Why students at the University of Minnesota need to change their perspective of this area.

Aleezeh Hasan

While some University of Minnesota students will proudly shout, “West Bank, best bank!,” others have given the outskirts of the area a bad name. 

Cedar-Riverside is a multicultural community that is home to about 8,000 residents,  including a large Somali-American community. Despite the culture and family-based community, there is prejudice expressed toward the area. 

Across campus, the iconic Cedar-Riverside apartments tower over the nearby area. When I first described them to a fellow student as “those big colorful buildings that you can see from West Bank,” I was promptly corrected, and told that they were actually referred to as the “crack stacks.” I’ve heard complaints from friends that refuse to walk through the area because it is “sketchy.” 
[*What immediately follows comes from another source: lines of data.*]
trigonal holmium indium gallium sulfide (HoIn₉Ga₂S₁₂) (space group P3₁21, trigonal), (011̄1)-oriented surface; ML-DFT-r2SCAN; surface energy: 0.41 J/m2
Ru2SO6 (space group P1), (001) surface; ML-DFT-r2SCAN; surface energy: 0.69 J/m2
tetragonal Nb1 O32 P7 Sc8 (211) surface (space group I4̄2m, tetragonal); ML-DFT-r2SCAN; surface energy: 0.98 J/m2
tetragonal praseodymium palladium arsenide (Pr₂Pd₄As₃) (space group I4̄m2, tetragonal), (112)-oriented surface; ML-DFT-r2SCAN; surface energy: 1.01 J/m2
monoclinic As2 Co2 N1 Sr2 (113̄) surface (space group C2/m, monoclinic); ML-DFT-PBEsol; surface energy: 0.84 J/m2
rhombohedral Y-Zr-Fe compound Y₂ZrFe₉ (011̄2) surface (space group R3̄m, rhombohedral); ML-DFT-r2SCAN; surface energy: 1.90 J/m2
La2AcSeO6Cl3 (space group P21/m), (20-1) surface; ML-r²SCAN+rVV10; surface energy: 0.64 J/m2
orthorhombic zirconium diarsenide (102) surface (space group Pnma, orthorhombic); ML-DFT-r2SCAN; surface energy: 1.06 J/m2
DySrAl2Si2 (space group P63/mmc), (0001) surface; ML-DFT-r2SCAN; surface energy: 1.09 J/m2
orthorhombic vanadium palladium copper phosphide (VPdCuP₂) (space group Pmm2, orthorhombic), (012)-oriented surface; ML-r²SCAN+rVV10; surface energy: 1.39 J/m2
monoclinic sodium mercury fluoride (NaHg₂F₅) (space group P2₁/c, monoclinic), (101)-oriented surface; ML-DFT-r2SCAN; surface energy: 0.35 J/m2
orthorhombic silver palladium aluminum oxide (AgPdAlO₄) (space group Imma, orthorhombic), (110)-oriented surface; ML-DFT-r2SCAN; surface energy: 1.22 J/m2
orthorhombic magnesium mercury oxide (Mg₃HgO₄) (space group Pmmn, orthorhombic), (100)-oriented surface; ML-DFT-r2SCAN; surface energy: 0.74 J/m2
monoclinic B2 Mo1 O6 (201̄) surface (space group C2, monoclinic); ML-r²SCAN+U+rVV10; surface energy: 0.50 J/m2
triclinic Ag7 Cd4 Na1 S16 Si4 (11̄0) surface (space group P1, triclinic); ML-DFT-r2SCAN; surface energy: 0.33 J/m2
rhombohedral copper zirconium aluminum oxide (CuZrAl₂O₆) (space group R3, rhombohedral), (112̄3)-oriented surface; ML-r²SCAN+U; surface energy: 1.42 J/m2
K5Na3Mo4O16 (space group P1), (001) surface; ML-DFT-r2SCAN; surface energy: 0.29 J/m2
orthorhombic Sc-Co-Ga compound ScCo₅Ga₇ (100) surface (space group Imm2, orthorhombic); ML-DFT-r2SCAN; surface energy: 1.49 J/m2
hexagonal Mo-Pd compound MoPd₃ (112̄0) surface (space group P6₃/mmc, hexagonal); ML-DFT-r2SCAN; surface energy: 1.95 J/m2
In3La (space group R-3m), (0001) surface; ML-r²SCAN+rVV10; surface energy: 0.88 J/m2
La3InSe6 (space group P21212), (102) surface; ML-r²SCAN+rVV10; surface energy: 0.73 J/m2
Ra3AgIO7 (space group Cmcm), (021) surface; ML-DFT-r2SCAN; surface energy: 0.60 J/m2
trigonal lanthanum cobalt silicide (La₄Co₉Si₂) (space group P3̄m1, trigonal), (0001)-oriented surface; ML-r²SCAN+rVV10; surface energy: 1.18 J/m2
orthorhombic hafnium manganese phosphide (HfMnP) (space group Pnma, orthorhombic), (101)-oriented surface; ML-DFT-r2SCAN; surface energy: 2.13 J/m2
monoclinic sodium magnesium rhodium oxide (Na₂MgRh₂O₆) (space group C2/m, monoclinic), (103)-oriented surface; ML-DFT-r2SCAN; surface energy: 1.03 J/m2
cubic W-Fe-Tc compound W₂FeTc (110) surface (space group Fm3̄m, cubic); ML-DFT-PBEsol; surface energy: 3.06 J/m2
monoclinic zinc tin bromide (ZnSn₂Br₆) (space group Cm, monoclinic), (111)-oriented surface; ML-r²SCAN+D4; surface energy: 0.15 J/m2
orthorhombic strontium niobium nitride (Sr₂NbN₃) (space group Fddd, orthorhombic), (102)-oriented surface; ML-r²SCAN+rVV10; surface energy: 1.20 J/m2
orthorhombic zirconium rhodium silicide (ZrRhSi₃) (space group Cmmm, orthorhombic), (131)-oriented surface; ML-DFT-PBEsol; surface energy: 1.68 J/m2
cubic protactinium antimonide (PaSb) (space group Fm3̄m, cubic), (211)-oriented surface; ML-DFT-PBEsol; surface energy: 1.29 J/m2
orthorhombic Be2 Se1 Te1 (101) surface (space group Pmc2₁, orthorhombic); ML-DFT-r2SCAN; surface energy: 0.42 J/m2
Sr3Pd4Sb4 (space group Pmmm), (102) surface; ML-DFT-r2SCAN; surface energy: 0.71 J/m2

| formula | functional | remark | result |
|---|---|---|---|
| amorphous Sb67Al33 oxynitride with 39% N | ML-r2SCAN | a learned potential made the glass | predicted gap with tail states 2.03 eV |
| amorphous Si-La-Ti-O-N (cation ratio Si:La:Ti = 63:29:8, N/(N+O) = 0.35) | ML-r2SCAN | a learned potential made the glass | predicted gap with tail states 2.46 eV |
| amorphous Ga–Sb–Te–S (8 at.% Ga, 22 at.% Sb, 21 at.% Te and 49 at.% S) | ML-HSE06 | a learned potential made the glass | predicted gap without tail states 1.56 eV |
| amorphous SiScTiOx (Si:Sc:Ti = 73:23:4) | ML-r2SCAN | a learned potential made the glass | predicted gap with tail states 3.82 eV |
| amorphous La-O-N (N/(N+O) = 0.14) | ML-HSE06 | a learned potential made the glass | predicted gap with tail states 3.34 eV |
| amorphous Sb60Ta40 oxide | ML-HSE06 | a learned potential made the glass | predicted gap with tail states 3.93 eV |
| amorphous AlScSiOx (Al:Sc:Si = 42:35:23) | ML-HSE06 | a learned potential made the glass | predicted gap with tail states 5.47 eV |
| amorphous Sb33S59Se8 | ML-HSE06 | a learned potential made the glass | predicted gap without tail states 1.86 eV |
| amorphous SiScLaOx (Si:Sc:La = 74:17:9) | ML-r2SCAN | a learned potential made the glass | predicted gap with tail states 4.42 eV |
| amorphous SiS (atomic ratio Si:S = 25:75) | ML-HSE06 | a learned potential made the glass | predicted gap without tail states 3.76 eV |
| amorphous Mg50Si37Ta9La4 oxide | ML-r2SCAN | a learned potential made the glass | predicted gap with tail states 4.22 eV |
| amorphous Si-Y-Al-O-N (cation ratio Si:Y:Al = 82:11:7, N/(N+O) = 0.14) | ML-r2SCAN | a learned potential made the glass | predicted gap with tail states 3.94 eV |
| amorphous Si60La26Al8Ta6 oxide | ML-r2SCAN | a learned potential made the glass | predicted gap with tail states 4.38 eV |
| amorphous Al48Si36La16 oxynitride with 12% N | ML-r2SCAN | a learned potential made the glass | predicted gap with tail states 3.55 eV |
| amorphous As69Ta23Al8 oxynitride with 11% N | ML-r2SCAN | a learned potential made the glass | predicted gap with tail states 2.84 eV |
| amorphous Si-La-Zr-O-N (cation ratio Si:La:Zr = 70:26:4, N/(N+O) = 0.2) | ML-HSE06 | a learned potential made the glass | predicted gap with tail states 4.54 eV |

This is entirely puzzling when crime rates in the area are fairly similar to other areas surrounding campus, such as Marcy-Holmes. I have never heard statements like these about Marcy-Holmes. 

It’s likely that racism is contributing to the bad name that is given to this area. Somali people are currently facing some of the highest levels of xenophobia in our nation. Being Black and Muslim presents systemic challenges and institutional pressures. 

Prejudice within our campus toward this area needs to minimize. Families live in the area, as do students that attend the University. To truly create an inclusive campus, we need to be accepting of the people in Cedar-Riverside.